Will The British Monarchy Survive Another Generation?
At this point, I imagine everybody has heard about the death of Queen Elizabeth II on 9/8/2022. Although I have never had much of an opinion on her, nor the royal family more generally, I do have to admit that it is a highly significant loss — and easily the most important death of 2022. Regardless of what you think of her — and there are reasons to both love and hate her, make no mistake — it is impossible to deny that her role as the face of the United Kingdom’s monarchy was an important one, as well as one that many could only imagine her fulfilling.
Queen Elizabeth began her rule after the death of King George IV on 2/6/1952, although she would not get an official coronation until 6/2/1953, over a year later. To give everybody an idea of just how long ago that was, former President Barack Obama was born on 8/4/1961, and our current Vice President Kamala Harris was born on 10/20/1964. Liz Truss, the current Prime Minister of the United Kingdom after Borris Johnson resigned, was born on 7/26/1975. Johnson himself has also only lived under Elizabeth’s rule, being born on 6/19/1964. Theresa May was born on 10/1/1956 and David Cameron was born on 10/9/1966. The most recent Prime Minister to have lived under a monarch other than Elizabeth was Gordon Brown, who was born on 2/20/1951.
I could continue going through world leaders who have only lived during the rule of Elizabeth, but I think the point has been made clear.
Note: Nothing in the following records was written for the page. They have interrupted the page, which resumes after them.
Simulation summary

[r²SCAN] CuInSnS4 (I-4): computed band gap = 1.02 eV [experimental value: CuInSnS4 (I-4): band gap 1.4 eV (nanostructure, UV-vis absorption)]
[HSE06+D3] B1 calcium telluride: computed band gap = 2.13 eV [experimental value: optical gap 4.1 eV]
[HSE06] Pb3Ti2O7 (I4/mmm): computed band gap = 2.61 eV
[r²SCAN] BaCaHf2O6 (I4mm): computed band gap = 4.29 eV
[r²SCAN] Ba3H2As4O14 (C2/c): computed band gap = 4.44 eV
[r²SCAN] Ti2NbSn (Fm-3m): computed band gap = 0.00 eV
[DD-r2SCANH with spin-orbit coupling] LaNb7O12 (P21/c): computed band gap = 1.18 eV
[HSE06] PbTbCuSe3 (Pnma) (remark: 4f levels left out): computed band gap = 2.09 eV
[HSE06] Cu2ZnSiSeS3 (Cm): computed band gap = 2.32 eV
[HSE06] Cd3SeS2 (Cmc2_1): computed band gap = 1.96 eV
[HSE06] Ra4SrZr5O15 (R-3m): computed band gap = 4.71 eV
[evGW0] monoclinic strontium chromate: computed band gap = 5.82 eV [experimental value: optical gap 2.45 eV (taken as an indirect gap, at an unstated temperature, by optical absorption, on a single crystal)]
[HSE06] SrPbGeO4 (P2_12_12_1): computed band gap = 4.78 eV
[HSE06] Ca2NCl (R-3m): computed band gap = 3.56 eV
[DD-r2SCANH with spin-orbit coupling] MgCdZn2Te4 (I-42m): computed band gap = 2.33 eV
[HSE06+D3] (NH4)8Zr(TeBr6)3Br6 (Pm-3m): computed band gap = 2.33 eV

At this point, one cannot imagine a monarchy without her — again, because she has been the monarch for the entire life of the majority of people on this planet at the moment.
The day after her death, her oldest son Prince Charles was quickly turned into king — becoming King Charles III. Mind you, unlike Elizabeth who had a fairly uncontroversial namesake — outside of rumors that the first Queen Elizabeth was secretly a man — Jason Campbell pointed out on Twitter that Charles does not have the same luck:
For that matter, unlike Elizabeth who was only twenty-five when she began her rule as Queen, Charles is seventy-three — making him the oldest person to become king in British history. It is not as if their are not younger people in his line of succession — Prince Williams is only forty and Prince George is currently nine — but the move from one old person to another old person should certainly strike the British public as notable.
During the final days of the Soviet Union, one of its defining factors was how often old men would become rulers. Yuri Andropov was born in 1914 and died while Primer in 1984, he was then replaced with Konstantin Chernenko who was born in 1911. Although nothing like this would happen in the British system, I still feel the need to remind everybody that a hereditary monarchy is by definition nothing more than a group of insiders — except unlike the Soviet leaders, the British royal family has had multiple decades of bad press.
King Charles is not a figure free from controversy, in his seven decades in public life he has angered people through his activism around climate change, his support for population control in third world countries, and his belief in homeopathy. Can the British monarchy survive moving from an uncontroversial elder who ruled for seven decades to a controversial one who entered office at the average age of death for the typical British citizen? The British monarchy in general is viewed as nothing more than a tradition the people of the United Kingdom mindlessly go along with, at least as anti-monarchy views became more popular the British monarchy was able to survive through having a well liked leader. Does King Charles have the same ability to be a likable and hands off ruler like his mother was? To be blunt, I highly doubt it.